Last week’s SCOTUS decisions in United States v. Windsor, 570 U.S. (2013), the court found part of the Defense of Marriage Act (DOMA) was unconstitutional and in Hollingsworth v. Perry, 570 U.S. (2013), that the court lacked jurisdiction to enter the fray over the constitutionality of California’s Proposition 8 were historic. I attempt to touch upon a few aspects of these decisions as they affect Family Law issues, particularly in California.
In striking down part of DOMA, in essence, the Federal Government must now afford the same recognition to same-sex marriages that it has provided to opposite sex marriages. In a same-sex divorce, concepts of alimony will now parallel the opposite sex couples and we will know, absent agreement to the contrary, alimony payments will be deductable by the payor and included in the recipient’s taxable income. Also, the division of retirement benefits under the Employee Retirement Income Security Act (ERISA) will now be possible as a same-sex spouse will be recognized as a person who can be designated an alternate payee for the provision of retirement plan benefits as ordered by a Qualified Domestic Relations Order (QDRO). Also, for IRA’s, transfers without triggering taxation for withdrawal will be possible. Finally, applicable to spouses who have been married for 10 years or more, is the potential for derivate benefits under the Social Security Act.

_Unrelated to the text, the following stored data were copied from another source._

Calculated properties

copper germanium telluride (Imm2), cadmium substitutional on copper, 25% Cd doping by r²SCAN-L => DOS near EF (about ±0.4 eV) 0.209 states/eV per atom
AuIn (P63/mmc) by DFT-HSE06 => DOS near EF (about ±0.4 eV) 0.351 states/eV per atom
Nb1 Rh1 (Pmma), gold substitutional on rhodium (site 1 of 2), site fraction 1/12 by DFT-HSE06 => DOS near EF (about ±0.4 eV) 0.673 states/eV per atom
Ag1 Cl2 F4 Te1 (I4/mmm) by r²SCAN-L => DOS near EF (about ±0.4 eV) 0.166 states/eV per atom
tantalum disilicide (P3₂12), nickel substitutional on tantalum, site fraction 1/9 by r²SCAN+rVV10 => DOS near EF (about ±0.4 eV) 0.297 states/eV per atom
Al4 Cu1 Ru3 (P4/mmm) by r²SCAN+rVV10 => DOS near EF (about ±0.4 eV) 0.386 states/eV per atom
Ag1 In1 Sc4 Zn2 (R-3m), magnesium substitutional on zinc, site fraction 1/8 by DFT-PBEsol => DOS near EF (about ±0.4 eV) 0.890 states/eV per atom
Au1 Ba1 Ga1 Zn2 (I4mm), hafnium substitutional on barium, site fraction 1/5 by DFT-r2SCAN => DOS near EF (about ±0.4 eV) 0.426 states/eV per atom
Co6 Fe1 Ge1 (P-6m2) by DFT (LDA) => DOS near EF (about ±0.4 eV) 1.422 states/eV per atom, spin polarization around the Fermi energy -30.39 %, largest local spin magnetic moment μ_spin 2.268 μ_B
Mo3 Rh2 Ti6 W1 (I4mm) by SG4 => DOS near EF (about ±0.4 eV) 0.982 states/eV per atom, mixing enthalpy with respect to P4/mmm Ti₃Mo₂Rh and P4/mmm Ti₃W₂Rh 0.877 meV atom⁻¹
Ag1 Bi1 Pd6 (P4/mmm), neutral nitrogen interstitial, 32-atom supercell by HISS (remark: doubtful: the average over energy may be far from the value at the Fermi level itself, and can even change the other way) => DOS near EF (about ±0.4 eV) 0.282 states/eV per atom
Ba2 In1 O6 W1 (Fm-3m) by DFT-PBEsol => DOS near EF (about ±0.4 eV) 0.572 states/eV per atom
L12 Ni₃Fe, molybdenum substitutional on nickel, site fraction 1/24 by DFT-r2SCAN (remark: doubtful) => DOS near EF (about ±0.4 eV) 0.661 states/eV per atom, spin polarization around the Fermi energy -53.69 %, net μ_spin per cell 38.65 μ_B, largest local spin magnetic moment μ_spin 3.126 μ_B
Fe2 P2 Ta1 V1 (Pmn2₁) by DFT-r2SCAN => DOS near EF (about ±0.4 eV) 0.522 states/eV per atom, mixing enthalpy with respect to Pnma VFeP and Pnma TaFeP 6.727 meV atom⁻¹
B1 Pt3 (P6₃22), oxygen substitutional on boron, site fraction 1/6 by DFT-r2SCAN => DOS near EF (about ±0.4 eV) 0.549 states/eV per atom
F6 Nb1 Rb2 (P-3m1) by r²SCAN-L => DOS near EF (about ±0.4 eV) 0.855 states/eV per atom
VCo3 (Pm-3m), Pt substituting for V, 1 in 8 by DFT (LDA) => DOS near EF (about ±0.4 eV) 1.242 states/eV per atom
Ag1 Cu21 Ir2 (P2/m) by HISS => DOS near EF (about ±0.4 eV) 0.286 states/eV per atom
Mo5 Ta3 (Cmmm) by r²SCAN+SOC => DOS near EF (about ±0.4 eV) 0.541 states/eV per atom
Si7 Sn3 (Imm2), neutral tin vacancy (site 1 of 3), 30-atom supercell by DFT-HSE06 => DOS near EF (about ±0.4 eV) 0.060 states/eV per atom
Ge6 Ir4 Y1 (I-42m), neutral hydrogen interstitial, 33-atom supercell by DFT-r2SCAN => DOS near EF (about ±0.4 eV) 0.270 states/eV per atom
Ca6 F1 O5 (C2/m) by DFT-r2SCAN => DOS near EF (about ±0.4 eV) 0.182 states/eV per atom
YIrGa (Pnma) by DFT-r2SCAN => DOS near EF (about ±0.4 eV) 0.567 states/eV per atom
Mg2Cu3Zn (P63/mmc), neutral Mg-on-Zn antisite, 36-atom cell by DFT (LDA) => DOS near EF (about ±0.4 eV) 0.328 states/eV per atom
O1 Pb2 Zr6 (P4/mnc), neutral native oxygen interstitial, 36-atom supercell by DFT-r2SCAN => DOS near EF (about ±0.4 eV) 0.657 states/eV per atom
In1 N2 Ti3 (P6₃/mmc), neutral antisite indium on the titanium sublattice (6-fold site), 48-atom supercell by vdW-DF2 => DOS near EF (about ±0.4 eV) 0.572 states/eV per atom
Mg5Sb (Cmmm), Mn substituting for Mg (site 2 of 3), 1 in 30 by r²SCAN+rVV10 => DOS near EF (about ±0.4 eV) 0.376 states/eV per atom, spin polarization around the Fermi energy -1.52 %, net μ_spin per cell 3.982 μ_B, largest local spin magnetic moment μ_spin 4.281 μ_B
CrB-type manganese monoboride, beryllium substitutional on manganese, site fraction 1/12 by r²SCAN+rVV10 => DOS near EF (about ±0.4 eV) 0.358 states/eV per atom, spin polarization around the Fermi energy 0.74 %, net μ_spin per cell 22.35 μ_B, largest local spin magnetic moment μ_spin 2.272 μ_B
Ca3 Ga3 Ni2 (P2₁/m) by DFT-PBEsol => DOS near EF (about ±0.4 eV) 0.625 states/eV per atom
Pt2 Se10 Ta2 Ti1 (Cm) by v2-sregTM => DOS near EF (about ±0.4 eV) 0.337 states/eV per atom
Hf4 Se8 Sn1 Te2 (P3m1), bromine substitutional on tellurium (site 1 of 2), site fraction 1/6 by rVV10 => DOS near EF (about ±0.4 eV) 0.208 states/eV per atom
Al5 Ru1 (I4/mcm), silicon substitutional on aluminum (2-fold site), 10% Si doping by DFT-HSE06 => DOS near EF (about ±0.4 eV) 0.307 states/eV per atom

In finding a lack of jurisdiction to hear the challenge to California’s Proposition 8, the court found those defending the Proposition were not a real party in interest and lacked standing to undertake the challenge. That cleared the way for the decision from the 9th Circuit Court of Appeals to stand. That decision affirmed the trial court ruling that California’s Proposition 8 was unconstitutional. The trial team seeking to invalidate Proposition 8 were old foes in the Bush v Gore case, Ted Olson and David Boies. They came together and set up a masterful case and strategy to show why Proposition 8 was unconstitutional. In response to the SCOTUS decision, the 9th Circuit vacated a stay they had placed in effect while the case was on further appeal. Almost immediately, city clerks were issuing licenses and marriages were taking place including shortly after the stay was lifted the female couple up north were wed by California’s Attorney General Kamila Harris and the male plaintiffs were wed in Los Angeles by then Los Angeles Mayor Antonio Villaraigosa.
We are not exactly sure where things will go from here legally as we are expecting more challenges to the court’s action. With as well as the case was tried and the shift in public opinion I, personally, am doubtful that California will ever join those states who have forbidden same sex marriage.
Finally on divorce, California has always recognized the validity of a marriage that was valid in the jurisdiction where the ceremony was performed. Meaning that a same-sex couple from New Hampshire could relocate to California and seek a divorce. There are some states, however, that do not recognize same-sex marriages and will likely, for the time being, deny the right to divorce in their states. There is some discussion that the SCOTUS decision reasoning regarding DOMA will be used in those states to clear the way for their citizens to petition the courts just as the opposite sex couples can.